**TASK OBJECTIVE:**
Repeat exactly, and only, the lines of the entries below from the one with "calculated Eg^dir: 1.489 eV" through the one with "calculated Eg^dir: 3.837 eV", both ends included.

(Dataset entries)
────────────────────────────────────────
r²SCAN gives a neutral O vacancy (site 2 of 3) in Sr2HfSnO6 (space group P21/c) (40-atom cell, from the pure elements) a defect formation enthalpy ΔHf of 5.20 eV.
r²SCAN gives neutral antisite Ti on the Nb sublattice (TiNb) in orthorhombic TiNbWRu (space group Pmmm) (32-atom supercell, elemental reference states) a defect formation enthalpy ΔHf of -0.23 eV.
r²SCAN predicts that a neutral vacancy on the Al sublattice (VAl) (site 3 of 3) in trigonal InAl3As4 (space group P3m1) (32-atom supercell, elemental reference states) has a defect formation enthalpy ΔHf of 4.22 eV.
r²SCAN predicts that neutral O in an interstitial position (O_i) in hexagonal Y8CoIn3 (space group P6_3mc) (24-atom supercell, elemental reference states) has a defect formation enthalpy ΔHf of -4.38 eV.
r²SCAN predicts that a neutral Y-on-Ra antisite in Ra2YOsO6 (space group I4/mmm, tetragonal) (40-atom cell, μi = μi(pure element)) (remark: not the ground state) has a defect formation enthalpy ΔHf of 0.78 eV.
GGA-PBEsol gives a neutral vacancy on the S sublattice (VS) (site 5 of 10) in trigonal Hf3ZrTaS10 (space group P3m1) (45-atom supercell, elemental reference states) (remark: doubtful: it includes the strain energy of another functional's geometry) a defect formation enthalpy ΔHf of 3.15 eV.
PET-OMAD-S (machine-learned potential) gives a neutral vacancy on the Pt sublattice (VPt) (site 3 of 5) in tetragonal NbMoPt14 (space group P4/mmm) (32-atom supercell, elemental reference states) a defect formation enthalpy ΔHf of 1.96 eV.
MS0 gives the neutral Pt self-interstitial (Pt_i) in rhombohedral Sr2Pt3Sn (space group R-3m) (24-atom supercell, elemental reference states) (remark: doubtful: it includes the strain energy of another functional's geometry) a defect formation enthalpy ΔHf of 3.28 eV.
GGA-PBEsol gives neutral antisite As on the Se sublattice (AsSe) (next to 3 As and 3 Bi) in a sheet of BiAsSe3 (45-atom supercell, elemental reference states) a defect formation enthalpy ΔHf of 1.38 eV.
SevenNet-0 (machine-learned potential) predicts that a neutral vacancy on the Rh sublattice (VRh) in cubic RhZnSb (space group F-43m) (24-atom supercell, elemental reference states) has a defect formation enthalpy ΔHf of 1.18 eV.
SOGGA gives a neutral Pt-on-Ni antisite in Pt2NiCu5 (space group Pbam) (32-atom cell, from the pure elements) (remark: doubtful: it includes the strain energy of another functional's geometry) a defect formation enthalpy ΔHf of -0.20 eV.
optB88-vdW gives a neutral vacancy on the Au sublattice (VAu) in orthorhombic Pd5Au2Ag (space group Pbam) (32-atom supercell, elemental reference states) (remark: doubtful: it includes the strain energy of another functional's geometry) a defect formation enthalpy ΔHf of 1.39 eV.
vdW-DF-cx predicts that a neutral Co-on-Sb antisite (next to 2 Co) in Co3AuSb12 (space group R-3) (32-atom cell, from the pure elements) (remark: doubtful: it includes the strain energy of another functional's geometry) has a defect formation enthalpy ΔHf of 2.31 eV.
LDA gives a neutral vacancy on the Mg sublattice (VMg) (9-fold site) in orthorhombic MgCuAs (space group Pnma) (48-atom supercell, elemental reference states) (remark: doubtful: it includes the strain energy of another functional's geometry) a defect formation enthalpy ΔHf of 1.24 eV.
r²SCAN predicts that a neutral S vacancy (4-fold site) in V4PS8 (space group F-43m) (26-atom cell, from the pure elements) (remark: doubtful: it includes the strain energy of another functional's geometry) has a defect formation enthalpy ΔHf of 1.34 eV.
GGA-PBEsol gives a neutral Cu-on-Ta antisite in TaCu3Zn2 (space group P4/mmm) (24-atom cell, from the pure elements) (remark: doubtful) a defect formation enthalpy ΔHf of 0.88 eV.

## orthorhombic ordered Ge0.625Si0.375 (space group Pmm2)
TPSS results
calculated Eg^dir: 0.629 eV

## monoclinic ordered Cd0.75Zn0.25S0.5Se0.5 (space group Pm)
DFT (PBEsol) results
calculated Eg^dir: 0.772 eV

## In2GaAlS6 (space group P-6m2)
hybrid DFT (HSE06) results
calculated Eg^dir: 1.421 eV

## trigonal La2MoO6 (lanthanum molybdenum oxide) (space group P-31m)
HSE06@PBE results
calculated Eg^dir: 3.451 eV
expt.: La2MoO6 (I-42m): band gap 3.65 eV (powder, absorption edge from reflection spectrum)

## orthorhombic BC2N (space group Pmm2)
DFT (r2SCAN) results
calculated Eg^dir: 2.081 eV

## Na2WO4 (space group Fd-3m), -4.5% uniaxial strain along [111]
DFT (LDA) results
calculated Eg^dir: 4.919 eV

## PbI2 (lead iodide), ultrathin sheet
DFT (r2SCAN) results
calculated Eg^dir: 3.280 eV

## GaAlAs2 (space group P3m1), -2.4% biaxial strain in the (0001) plane
GW (G0W0 from PBE) results
calculated Eg^dir: 1.756 eV

## MoSSe, ultrathin sheet, -1% biaxial strain in its plane
GFN1-xTB (tight binding) results
calculated Eg^dir: 1.489 eV

## InGa3Te4 (space group P3m1), -2% uniaxial strain along [1-100]
DFT (LDA) results
remark: doubtful: the gap is so narrow that the bands may be crossed or inverted
calculated Eg^dir: 0.287 eV

## TiPtSe4 (space group P21/m), on the lattice of SnPtSe4
DFT (r2SCAN) results
remark: doubtful: the gap is so narrow that the bands may be crossed or inverted
calculated Eg^dir: 0.192 eV

## tetragonal ordered Al0.2Ga0.8As (space group I-4)
DFT (r2SCAN) results
calculated Eg^dir: 1.282 eV
expt.: Al0.2Ga0.8As (alloy, F-43m): band gap 1.7 eV (film, host layers of quantum well solar cell)

## HfPtS4 (space group P2/m), -2.4% biaxial strain in the (100) plane
HSE06@PBE results
calculated Eg^dir: 1.716 eV

## tetragonal AlBN2 (space group P-4m2), -2.4% biaxial strain in the (001) plane
DFT (r2SCAN) results
calculated Eg^dir: 3.837 eV

## rhombohedral HfSiC2 (space group R3m), +3.38% shear strain between [11-20] and [1-100]
HSE06@PBE results
calculated Eg^dir: 2.101 eV

## monoclinic In3B5N8 (space group C2)
BLYP results
calculated Eg^dir: 2.280 eV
────────────────────────────────────────
**ANSWER:**
calculated Eg^dir: 1.489 eV

## InGa3Te4 (space group P3m1), -2% uniaxial strain along [1-100]
DFT (LDA) results
remark: doubtful: the gap is so narrow that the bands may be crossed or inverted
calculated Eg^dir: 0.287 eV

## TiPtSe4 (space group P21/m), on the lattice of SnPtSe4
DFT (r2SCAN) results
remark: doubtful: the gap is so narrow that the bands may be crossed or inverted
calculated Eg^dir: 0.192 eV

## tetragonal ordered Al0.2Ga0.8As (space group I-4)
DFT (r2SCAN) results
calculated Eg^dir: 1.282 eV
expt.: Al0.2Ga0.8As (alloy, F-43m): band gap 1.7 eV (film, host layers of quantum well solar cell)

## HfPtS4 (space group P2/m), -2.4% biaxial strain in the (100) plane
HSE06@PBE results
calculated Eg^dir: 1.716 eV

## tetragonal AlBN2 (space group P-4m2), -2.4% biaxial strain in the (001) plane
DFT (r2SCAN) results
calculated Eg^dir: 3.837 eV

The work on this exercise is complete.